Published: Sept. 13, 2023

NASA LogoThree University of Colorado Boulder aerospace graduate students have been named 2023 Future Investigators in NASA Earth and Space Science and Technology (FINESST).

Nick Dietrich, Ben Hogan, Andrea Lopez, and Margaret Scott have each earned the grants, which provide up to $50,000 annually for three years to cover tuition, expenses, and student-designed research projects.

FINESST proposals must address goals relevant to NASA's science mission directorate divisions -- heliophysics, earth science, planetary science, or astrophysics. Each of CU Boulder's honorees are being recognized for heliophysics research, which covers the study of our sun and how it influences Earth’s space environment.

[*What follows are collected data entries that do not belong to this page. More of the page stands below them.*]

Relaxed surfaces of Ti2Te3 (R-3)

Miller indices refer to the conventional cell with roughly a = 6.7 Å, c = 19.2 Å. A slab's termination, or an adsorbate's site, needn't be the most stable one. Unless it was free, the lattice is the bulk crystal's, which may come from another functional.

A (2-1-16) slab (24 Te and 16 Ti atoms, net moment 6.7 μB), relaxed in RPBE:
40
Lattice="10.2036 0 0 -4.6046 10.9429 0 0 0 22.6968" pbc="T T F"
Te 1.055 6.803 7.274
Te -0.523 10.561 7.316
Te 2.561 3.23 7.36
Te 9.163 1.719 7.639
Te 6.305 9.024 7.873
Te 7.675 5.372 7.995
Ti 1.554 0.811 8.129
Ti 0.116 4.33 8.117
Ti -1.374 7.857 8.109
Ti 6.532 0.634 8.151
Te 4.081 5.974 9.678
Te 2.622 9.541 9.74
Te 5.589 2.485 9.808
Ti 6.677 7.132 9.92
Ti 1.5 6.95 10.068
Ti 0.105 10.754 10.142
Ti 2.899 3.437 10.2
Te 1.998 0.783 10.748
Te -1.033 8.145 10.749
Te 0.347 4.477 10.773
Te 8.621 1.488 11.948
Te 7.241 5.156 11.923
Te 5.589 8.851 11.949
Ti 4.689 6.196 12.497
Ti 6.088 2.683 12.629
Ti 2.879 9.822 12.555
Ti 0.911 2.501 12.777
Te 1.999 7.148 12.888
Te 4.966 0.092 12.957
Te 3.507 3.659 13.019
Ti 1.056 8.999 14.546
Ti 8.962 1.776 14.588
Ti 7.472 5.303 14.58
Ti 6.034 8.822 14.568
Te -0.087 4.261 14.702
Te 1.283 0.609 14.824
Te -1.575 7.914 15.058
Te 5.027 6.403 15.337
Te 6.533 2.83 15.422
Te 3.506 10.015 15.381

A (2-1-16) slab with H added as an adsorbate (1 H, 24 Te and 16 Ti atoms, net moment 5.3 μB), relaxed in RPBE with the first 20 atoms held:
41
Lattice="10.2036 0 0 -4.6046 10.9429 0 0 0 22.6968" pbc="T T F"
Te 1.055 6.803 6.024
Te 2.561 3.23 6.11
Te -0.523 10.561 6.066
Te 9.163 1.719 6.389
Te 6.305 9.024 6.623
Te 7.675 5.372 6.745
Ti 6.532 0.634 6.901
Ti 1.554 0.811 6.879
Ti 0.116 4.33 6.867
Ti -1.374 7.857 6.859
Te 4.081 5.974 8.428
Te 2.622 9.541 8.49
Te 5.589 2.485 8.558
Ti 6.677 7.132 8.67
Ti 1.5 6.95 8.818
Ti 2.899 3.437 8.95
Ti 0.105 10.754 8.892
Te 1.998 0.783 9.498
Te 0.347 4.477 9.523
Te -1.033 8.145 9.499
Te 8.627 1.498 10.664
Te 7.237 5.151 10.659
Te 5.596 8.855 10.672
Ti 4.679 6.186 11.244
Ti 2.936 9.839 11.276
Ti 6.081 2.683 11.38
Ti 0.912 2.507 11.52
Te 5.006 0.068 11.718
Te 2.008 7.177 11.653
Te 3.504 3.654 11.774
Ti 8.963 1.753 13.309
Ti 7.453 5.265 13.312
Ti 5.957 8.859 13.289
Ti 0.938 8.94 13.406
Te -0.104 4.254 13.45
Te 1.295 0.609 13.553
Te -1.663 7.894 13.689
Te 5.028 6.409 14.077
Te 3.491 10.036 14.073
Te 6.533 2.802 14.17
H 1.03 8.868 15.118

A (2-1-16) slab with H added as an adsorbate (1 H, 24 Te and 16 Ti atoms, net moment 6.6 μB), relaxed in RPBE with the first 20 atoms held:
41
Lattice="10.2036 0 0 -4.6046 10.9429 0 0 0 22.6968" pbc="T T F"
Te 1.055 6.803 6.024
Te 2.561 3.23 6.11
Te -0.523 10.561 6.066
Te 9.163 1.719 6.389
Te 6.305 9.024 6.623
Te 7.675 5.372 6.745
Ti 6.532 0.634 6.901
Ti 1.554 0.811 6.879
Ti 0.116 4.33 6.867
Ti -1.374 7.857 6.859
Te 4.081 5.974 8.428
Te 2.622 9.541 8.49
Te 5.589 2.485 8.558
Ti 6.677 7.132 8.67
Ti 1.5 6.95 8.818
Ti 2.899 3.437 8.95
Ti 0.105 10.754 8.892
Te 1.998 0.783 9.498
Te 0.347 4.477 9.523
Te -1.033 8.145 9.499
Te 7.404 5.189 10.545
Te 8.523 1.503 10.741
Te 5.546 8.739 10.748
Ti 2.836 9.788 11.282
Ti 4.828 5.965 11.392
Ti 0.819 2.457 11.534
Ti 6.048 2.938 11.51
Te 2.07 7.113 11.62
Te 5.007 0.18 11.677
Te 3.38 3.6 11.816
H 5.732 4.604 12.417
Ti 1.012 8.996 13.208
Ti 7.316 5.227 13.256
Ti 6.02 8.79 13.337
Ti 8.898 1.769 13.376
Te -0.173 4.247 13.437
Te 1.204 0.592 13.609
Te -1.617 7.876 13.711
Te 3.445 9.989 14.113
Te 4.984 6.448 14.233
Te 6.499 2.772 14.311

Find out more about each of our awardees and their specific research below:

Nick Dietrich

5th year PhD Student
Advisor: Tomoko Matsuo
Lab: Geospace Data Science Lab

Tracking and managing satellites and orbital debris in the low Earth orbit (LEO) environment becomes increasingly difficult during geomagnetic storms due to the impact of highly variable neutral density and the associated uncertainty on atmospheric drag. It is critical to advance understanding and physics-based modeling of storm-time dynamics and energetics of the ionosphere-thermosphere (I-T) system. However, the capabilities of current I-T models are limited due to model biases, as well as mis-specified model parameters and external forcing. These limitations stem from measurement gaps in the neutral states and a lack of incorporating available geospace observations into modeling. Reanalysis seeks to overcome these limitations by synthesizing physics-based model forecasts with observations using data assimilation (DA) approaches to enable a more complete depiction of the I-T system. The goal of my research is to advance understanding of the storm-time neutral density variability and improve LEO orbit positioning by developing a comprehensive I-T reanalysis field. I will achieve this reanalysis using new DA capabilities, established as part of my PhD research, that synthesizes NASA satellite data and other geospace observations along with using state-of-the-art magnetospheric forcing DA tools. I plan to make the reanalysis data products and their uncertainty publicly available to encourage community engagement.

Ben Hogan

4th Year PhD Student
Advisor: Xinlin Li
Lab: Laboratory for Atmospheric and Space Physics (LASP)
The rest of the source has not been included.